§ EXERCISE: Give back the entries exactly, ending with the "C at the asymmetric" line.

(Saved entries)
Simulation summary

HfSiO4 (space group I41/amd), Al on Si's site, charge 0, spin 1/2, about Cs symmetry, nucleus: O with 1 Al at 1.82 Å and 2 Hf at 2.20 to 2.35 Å, with the most spin by r2SCAN on HSE06 geometries (remark: a lower, rearranged state exists) -> ¹⁷O quadrupole coupling constant -11.1 MHz, Voronoi atomic spin population ρ 0.675 electrons
Hf$_{0.5}$Zr$_{0.5}$O$_2$:Ce (Pca2₁, Ce on 3.12% of cation sites), unstressed, disorder represented by a single Zr$_{16}$Hf$_{15}$CeO$_{64}$ quasirandom cell by DFT-HSE06 -> ⟨ε^S⟩, static relative permittivity 23.4, low-frequency dielectric constant along [100], the long axis, at constant strain 20.2, strain-clamped static dielectric constant ε$_{bb}$ 25.2, ε$_c$ at fixed strain (static, polar axis) 24.7
clean β-Si$_3$N$_4$(0001) slab, Al atom (bonded to 2 C and Cl, and to N of the surface) of intact adsorbed AlMe2Cl, surface concentration Γ = 0.67 nm⁻² by r2SCAN ΔSCF on r2SCAN+rVV10 geometries (remark: its lab check passed, but had no case like this; the surface is metastable, as it has a lower form; its calibration, in a metal, may not carry over; at best metastable, as a reacted form is lower) -> Al 2p3/2 BE (vs. E$_{vac}$ of the adsorbate-free surface, one-point calibration to experiment) 81.04 eV
Mo(CH$_2$CHCHCH$_2$)$_3$(g) + 24 N$_2$O(g) → Mo(s) + 12 CO$_2$(g) + 9 H$_2$(g) + 24 N$_2$(g) by optB88-vdW//rev-vdW-DF2 (remark: this method missed its lab check, putting depositions too far uphill) -> ΔE$_{rxn}$ (electronic) -57.25 eV, free energy of reaction, ΔG$_r$, at 200 °C and a partial pressure of 1 bar for each gas -73.21 eV, free energy of reaction, ΔG$_r$, at 300 °C and a partial pressure of 1 bar for each gas -75.99 eV, free energy of reaction, ΔG$_r$, at 400 °C and a partial pressure of 1 bar for each gas -78.84 eV
C at the asymmetric 52.2° grain boundary (3 -4 0)/(2 -11 10) (Σ75) in bcc W, lowest arrangement found, 2.66 solute atoms per nm² by DFT-PBEsol (remark: not checked against measurements) -> segregation energy from its most stable site in bulk W, mean per solute atom (negative if bound) -2.61 eV
H$_2$SO$_4$-assisted hydrolysis of the Si–N bond in the silicon nitride cluster model SiF$_3$-N(SiH$_3$)$_2$ in aqueous solution, explicit solvation by 3 extra waters, 1 molar etchant in preassociated form, associative channel by r2SCAN-D4/SMD//B3LYP-D4 (remark: this method missed its lab check) -> Gibbs energy change ΔG for forming the prereaction complex from the separated reactants at 25 °C 24.9 kJ/mol, ΔG at 25 °C from the separated reactants to the first transition state (Si–O bond formation with hydrogen transfer) 42.3 kJ/mol, Gibbs free energy of the first intermediate (adduct) relative to the separated reactants at 25 °C 32.3 kJ/mol, relative Gibbs energy of TS2 (hydrogen transfer, 25 °C, separated reactants as zero) 38.3 kJ/mol, free energy of intermediate 2 (an adduct) with respect to the isolated reactants at 25 °C 20.8 kJ/mol, G(TS3, Si-O forming) − G(separated reactants) at 25 °C 45.1 kJ/mol
hydroxyl-covered monoclinic HfO$_2$($\bar{1}$11) with OH densities of 2.3 nm⁻² (terminal) and 2.3 nm⁻² (bridging), N atom (in C6H17HfN2O; bonded to 2 C and Hf, and to Hf of the surface) of the adsorbed product of the step O-Hf(NEtMe)3* + H2O → O-Hf(NEtMe)2(OH)* + HNEtMe (earlier: Hf(NEtMe)4 binds at O-H and loses NEtMe as HNEtMe), surface concentration Γ = 0.76 nm⁻² by r2SCAN+rVV10 (remark: the product may have lower forms) -> bond distance R(N–C) 1.48 Å, bond distance R(N–Hf) 2.16 Å, N–Hf(surf) bond length 2.40 Å, vertical position with respect to the top non-H surface atom prior to adsorption 0.7 Å
cubic copper (space group Fm$\bar{3}$m), substitutional W-F pair (both on Cu sites), 108-site supercell, 4.59 Å apart, on lattice sites 4.37 Å apart, sharing no host neighbours by DFT-r2SCAN (remark: this method missed its lab check on indium's pairs in Cu and Ag) -> binding energy of the complex (positive if association is favoured) 0.072 eV
H$_2$S on fluorinated anatase TiO$_2$(101) (5.2 terminal and 5.2 bridging F per nm²), undissociated, 0.86 molecules/nm² by r2SCAN+rVV10 (remark: not checked against measurements; the gap nearly closes, so it's sensitive to the cell and method) -> adsorption energy (negative if bound) -0.24 eV
Si2H6 adsorbed on Ir(111), with a quarter layer of O in fcc hollows (2×2), coverage 0.98 per nm², reacted: split into SiOH (with O from the surface, on Ir), 4 × H (on Ir) and SiH (on Ir and O), 4 Si-H and 1 Si-Si bonds opened by vdW-DF2 -> shortest bond length between an H atom of the adsorbate and an Ir atom of the surface 1.60 Å
gaseous RuF2(NH2), name: amidodifluororuthenium by CCSD(T)//ωB97X-D3(BJ) (remark: not checked against measurements; a ground state's spin is unsure) -> electron affinity E(optimized neutral) − E(optimized anion) 2.09 eV
the gas-phase dissociative electron attachment e⁻ + Cu(NEtMe) → Cu + NEtMe⁻ by r2SCAN-D4//ωB97X-D3(BJ) (remark: not checked against measurements) -> thermochemical threshold at 0 K 1.44 eV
Simulation summary

We ran GGA-PBEsol on MnAuCuAl (F-43m) and found that its maximum local spin moment is 3.522 Bohr magnetons, its magnetocrystalline anisotropy K per atom (K > 0 for an easy axis) is 0.000 meV atom⁻¹, its MAE per unit volume (positive for easy-axis anisotropy) is 0.000 MJ/m³ and its orbital contribution to the magnetic moment of the most magnetic element is 0.009 Bohr magnetons. We ran HSE on the (010) surface of monoclinic Gd2O7Si2 (P21/c, No. 14) (16.5 Å film) and found that its maximum local spin moment is 6.928 Bohr magnetons. When the (11-20) surface of trigonal Cl6InMgV (P312, No. 149) (9.5 Å film) is calculated with HSE, the maximum local spin moment is 1.843 Bohr magnetons. We ran HSE on the (010) surface of orthorhombic O3VZn (Cmcm, No. 63) (15.2 Å film) and found that its maximum local spin moment is 0.788 Bohr magnetons. We ran r2SCAN+D3(BJ) on an atomically thin sheet of monoclinic S10Sn3V2 (C2/m, No. 12) (2 layers) and found that its maximum local spin moment is 1.107 Bohr magnetons. When SrRuFeO6 (P312) is calculated with OFR2 (remark: doubtful: the moment doesn't fit the electron count, so bands are partly filled on this k-mesh), the maximum local spin moment is 2.060 Bohr magnetons. We ran vdW-DF-cx on NiWO4 (P2/c) (remark: not the ground state) and found that its maximum local spin moment is 1.533 Bohr magnetons. In the lab, it shows an ordered moment of 2.25 μB (for Ni, by neutron diffraction, on a single crystal). When V substituting for W in Ba2ZnWO6 (Fm-3m) (1 in 4) is calculated with mBJ, the maximum local spin moment is 0.155 Bohr magnetons. When tetragonal MnSn4Te5 (I4, No. 79) is calculated with GGA-PBEsol, the maximum local spin moment is 4.157 Bohr magnetons. When the (010) surface of MnBiS2Cl (Pnma) (7.7 Å film) is calculated with r²SCAN (remark: not the ground state), the maximum local spin moment is 4.449 Bohr magnetons. We ran GGA-PBEsol on a rhenium-on-vanadium substitution in zircon O4ScV (1 in 8) (remark: doubtful: two programs disagree under PBEsol) and found that its maximum local spin moment is 0.706 Bohr magnetons. We ran HISS on rhombohedral NaS2Tm (R-3m, No. 166) and found that its maximum local spin moment is 1.992 Bohr magnetons. We ran DFT-LDA on an atomically thin sheet of monoclinic Br6ReTl2 (C2/m, No. 12) (1 layer) (remark: not the ground state) and found that its maximum local spin moment is 2.318 Bohr magnetons. We ran HSE03 on a thin (11-20)-oriented layer of FeO2Pt (about 8 Å thick (on the ordered crystal's own axes), with Co for the outermost Fe) and found that its maximum local spin moment is 2.476 Bohr magnetons. When the (11-20) surface of rhombohedral CrFrSe2 (R-3m, No. 166) (7.7 Å film) is calculated with LAK, the maximum local spin moment is 3.305 Bohr magnetons. We ran r2SCAN+D3(BJ) on orthorhombic HoIS (Pmmn, No. 59) and found that its maximum local spin moment is 3.939 Bohr magnetons. We ran HSE on orthorhombic ClO3SeTb (Pnma, No. 62) and found that its maximum local spin moment is 5.889 Bohr magnetons. When monoclinic FeRbSe2 (C2/c, No. 15) is calculated with GGA-PBEsol, the maximum local spin moment is 2.743 Bohr magnetons. When it is measured, the ordered moment is 2.66 μB (for Fe, by neutron diffraction). We ran r²SCAN on tetragonal Ba3N2NiO (P4/mmm, No. 123) and found that its maximum local spin moment is 1.080 Bohr magnetons. We ran HSE on the (010) surface of orthorhombic ClErO3Se (Pnma, No. 62) (6.9 Å film) and found that its maximum local spin moment is 2.957 Bohr magnetons. When cubic BaFeNbO6Pb (F-43m, No. 216) is calculated with MGGAC, the maximum local spin moment is 4.208 Bohr magnetons. When the (110) surface of cubic CrCs2F6 (Fm-3m, No. 225) (12.6 Å film) is calculated with HSE, the maximum local spin moment is 1.938 Bohr magnetons. When trigonal Mo3S7TeTi (P3m1, No. 156) is calculated with HSE, the maximum local spin moment is 0.588 Bohr magnetons. We ran r2SCAN+D3(BJ)-ATM on monoclinic O7V2Y2 (C2/m, No. 12) and found that its maximum local spin moment is 0.829 Bohr magnetons.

§ TASK ANSWER:
Simulation summary

HfSiO4 (space group I41/amd), Al on Si's site, charge 0, spin 1/2, about Cs symmetry, nucleus: O with 1 Al at 1.82 Å and 2 Hf at 2.20 to 2.35 Å, with the most spin by r2SCAN on HSE06 geometries (remark: a lower, rearranged state exists) -> ¹⁷O quadrupole coupling constant -11.1 MHz, Voronoi atomic spin population ρ 0.675 electrons
Hf$_{0.5}$Zr$_{0.5}$O$_2$:Ce (Pca2₁, Ce on 3.12% of cation sites), unstressed, disorder represented by a single Zr$_{16}$Hf$_{15}$CeO$_{64}$ quasirandom cell by DFT-HSE06 -> ⟨ε^S⟩, static relative permittivity 23.4, low-frequency dielectric constant along [100], the long axis, at constant strain 20.2, strain-clamped static dielectric constant ε$_{bb}$ 25.2, ε$_c$ at fixed strain (static, polar axis) 24.7
clean β-Si$_3$N$_4$(0001) slab, Al atom (bonded to 2 C and Cl, and to N of the surface) of intact adsorbed AlMe2Cl, surface concentration Γ = 0.67 nm⁻² by r2SCAN ΔSCF on r2SCAN+rVV10 geometries (remark: its lab check passed, but had no case like this; the surface is metastable, as it has a lower form; its calibration, in a metal, may not carry over; at best metastable, as a reacted form is lower) -> Al 2p3/2 BE (vs. E$_{vac}$ of the adsorbate-free surface, one-point calibration to experiment) 81.04 eV
Mo(CH$_2$CHCHCH$_2$)$_3$(g) + 24 N$_2$O(g) → Mo(s) + 12 CO$_2$(g) + 9 H$_2$(g) + 24 N$_2$(g) by optB88-vdW//rev-vdW-DF2 (remark: this method missed its lab check, putting depositions too far uphill) -> ΔE$_{rxn}$ (electronic) -57.25 eV, free energy of reaction, ΔG$_r$, at 200 °C and a partial pressure of 1 bar for each gas -73.21 eV, free energy of reaction, ΔG$_r$, at 300 °C and a partial pressure of 1 bar for each gas -75.99 eV, free energy of reaction, ΔG$_r$, at 400 °C and a partial pressure of 1 bar for each gas -78.84 eV
C at the asymmetric 52.2° grain boundary (3 -4 0)/(2 -11 10) (Σ75) in bcc W, lowest arrangement found, 2.66 solute atoms per nm² by DFT-PBEsol (remark: not checked against measurements) -> segregation energy from its most stable site in bulk W, mean per solute atom (negative if bound) -2.61 eV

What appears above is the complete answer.